The story is told and from reliable sources that a group of Maskilim, western intellects that presumed they were already too sophisticated for the Torah, made a play to mock the Torah and its contemporary sages. They portrayed the scene described above of a large band of troops ready for war and receiving their final marching orders from the Kohen. As he announced each separate exemption the numbers of soldiers on the stage continuously depleted until after the ones fearful were given their chance to exit and then only two elderly men were left standing alone, and those two men were the Vilna Gaon and the Shagas Aryeh.

An alarming report about their irreverent representation of Torah was delivered to Reb Chaim of Brisk. He remained surprisingly undisturbed responding that “what they showed on that stage was not at all absurd but rather completely correct. They only failed to include one important detail and that is with those two sages they won the war.” How?
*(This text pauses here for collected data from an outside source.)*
Calculations on Ag2BiGaS4 in I-4 (lattice fixed to that of Ag2BiGaSe4) with RS-DDH+SOC yield a calculated lowest direct band-gap energy E_dir of 1.998 eV.
Calculations on ordered NbW0.5Mo0.5 in P4/mmm with DFT-LDA yield an electronic DOS in a window of about ±0.4 eV centered on the Fermi energy of 0.687 states/eV per atom.
With PET-OMat-S (machine-learned potential), we obtain for Hf3Te2Se in R32 (remark: without LO-TO splitting) a maximum zone-center phonon frequency (no LO-TO splitting) of 197 cm⁻¹.
Calculations on PtCl3I in C2/m ((001) plane strained biaxially by -2.4%) with rVV10 yield a ΔE vs. the undeformed cell of 6.162 meV atom⁻¹ and a mean in-plane stress σ∥ (positive = tensile) of -1.690 GPa.
Calculations on ordered Mg0.25Hg0.5Zn0.25Se0.25Te0.75 in Cm with DFT-LDA (remark: doubtful: it includes the strain energy of another functional's geometry) yield a formation energy referenced to the Cm phases of Mg3ZnSeTe3 and Hg3ZnSeTe3 of 2.683 meV atom⁻¹.
Calculations on Na2HgSiS3Se in Cm with SevenNet-0 (machine-learned potential) yield a lowest zone-center optical phonon frequency (negative if imaginary) of 44.10 cm⁻¹.
With DFT (r2SCAN), we obtain for copper antimony ditelluride in Pnma (remark: doubtful) a mean κ_lat (T = 300 K) of 1.252 W/mK and an orientation-averaged phonon thermal conductivity at 300 K for isotopically pure material of 1.259 W/mK. When CuSbTe2 (phase not stated) is measured, the thermal conductivity is 1.34 W/(m K).
Calculations on zincblende zinc selenide in F-43m (+1% [110] uniaxial strain) with MGGAC yield a calculated energy gap of 2.67 eV. Experimentally, unstrained ZnSe (cubic, F-43m) has a band gap of 2.6 eV.
With hybrid DFT (HSE06), we obtain for Ir4Cu3 in R3 a calculated energy gap of 0.00 eV.
Calculations on Y2RuP in Amm2 with PBEsol+DMFT yield a largest long-lived d-shell local moment in the paramagnetic state of 0.062 μB, a highest instantaneous on-site magnetic moment of the d electrons of 1.467 μB and an effective mass enhancement of 1.064.
Calculations on Nb2W3Al in R-3m with DFT (PBEsol) yield a volume of 16.6 A^3/atom.
With DFT (r2SCAN), we obtain for Ca2PtO4 in Imma (remark: without LO-TO splitting) a maximum zone-center phonon frequency (no LO-TO splitting) of 632 cm⁻¹.
Calculations on AgCNS in Pnnm with optB86b-vdW yield a calculated energy gap of 2.11 eV. When AgCNS (C2/c) is measured, the band gap is 3.4 eV (powder, nanostructure, diffuse reflectance).
With hybrid DFT (HSE06), we obtain for BaCdIn3 in I-4m2 (remark: without LO-TO splitting) a maximum zone-center phonon frequency (no LO-TO splitting) of 159 cm⁻¹.
Calculations on Li2Sn2Se3 in C2/m with hybrid DFT (HSE06) yield a calculated energy gap of 0.69 eV.
Calculations on FeInF6 in R-3 with DFT (PBEsol) (remark: not the ground state) yield an effective mass of electrons of 3.74 m0.
Calculations on ordered In0.75Ga0.25Se0.5S0.5 in R3m ((0001) plane strained biaxially by +1%) with PET-OMat-S+D3(BJ) (machine-learned potential) (remark: without LO-TO splitting) yield a maximum zone-center phonon frequency (no LO-TO splitting) of 279 cm⁻¹.
Calculations on Ga2AlN3 in P-3m1 with DFT (PBEsol) yield a K0 of 243 GPa.
Calculations on indium oxide in C2/m with hybrid DFT (HSE06) yield a calculated lowest direct band-gap energy E_dir of 2.245 eV. In the lab, In2O3 (cubic bixbyite, Ia-3) shows a band gap of 2.9 eV.
Calculations on Ca2CuN2 in I4/mmm with DFT (PBEsol) yield a stiffness matrix element C33 of 232.4 GPa, a stiffness matrix element C44 of 36.08 GPa, a Drude plasma energy ħω_p averaged over directions of 2.782 eV, an in-plane Drude plasma frequency of 2.852 eV, a ħω_p,c of 2.636 eV and an orientation-averaged ρλ product of 17.55 10⁻¹⁶ Ω m².
Calculations on ScCo4Zn in F-43m with hybrid DFT (HSE06) yield an electronic DOS in a window of about ±0.2 eV centered on the Fermi energy of 0.389 states/eV per atom, a DOS spin polarization near EF of 21.16 %, a stiffness matrix element C11 of 80.87 GPa, a stiffness matrix element C12 of 88.44 GPa, a stiffness matrix element C44 of 69.67 GPa and a maximum site-projected spin moment of 1.935 μB.
Calculations on SrCa2Sb2 in P-3m1 (lattice fixed to that of SrCa2As2) with hybrid DFT (HSE06) yield a calculated lowest direct band-gap energy E_dir of 2.308 eV.
With r2SCAN+SOC, we obtain for ZnZr2Sn in I4/mmm a volume of 20.2 A^3/atom.
With evGW0@r2SCAN, we obtain for ordered In0.5Ga0.25Al0.25P in Pm a calculated energy gap of 1.97 eV. As measured, In0.5Ga0.25Al0.25P (alloy, F-43m) has a band gap of 2.25 eV (disordered alloy, at direct-indirect crossover composition).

When Daniel entered the lions’ den it was the lions that were afraid of his G-dly presence. Similarly, when the children of Yaakov exited from Schem the verse testifies, “They set out and, and there fell a G-dly terror on the cities which were around them, so they did not pursue Yaakov’s sons.” (Breishis 35:5) Why was it necessary to mention that it was the “G-dly terror that kept the surrounding enemies at bay? Shimon and Levi had just flexed their militant muscles! That probably contributed more to their exposure to danger. It certainly wasn’t their saving grace. However, when the “G-dly Image” is intact and untainted the oppositional forces are more scared of us than we of them. We are told to not be afraid of “them”-the enemy, but rather to be fearful of countermanding HASHEM. When we fear G-d, they fear us, because either way fear is contagious.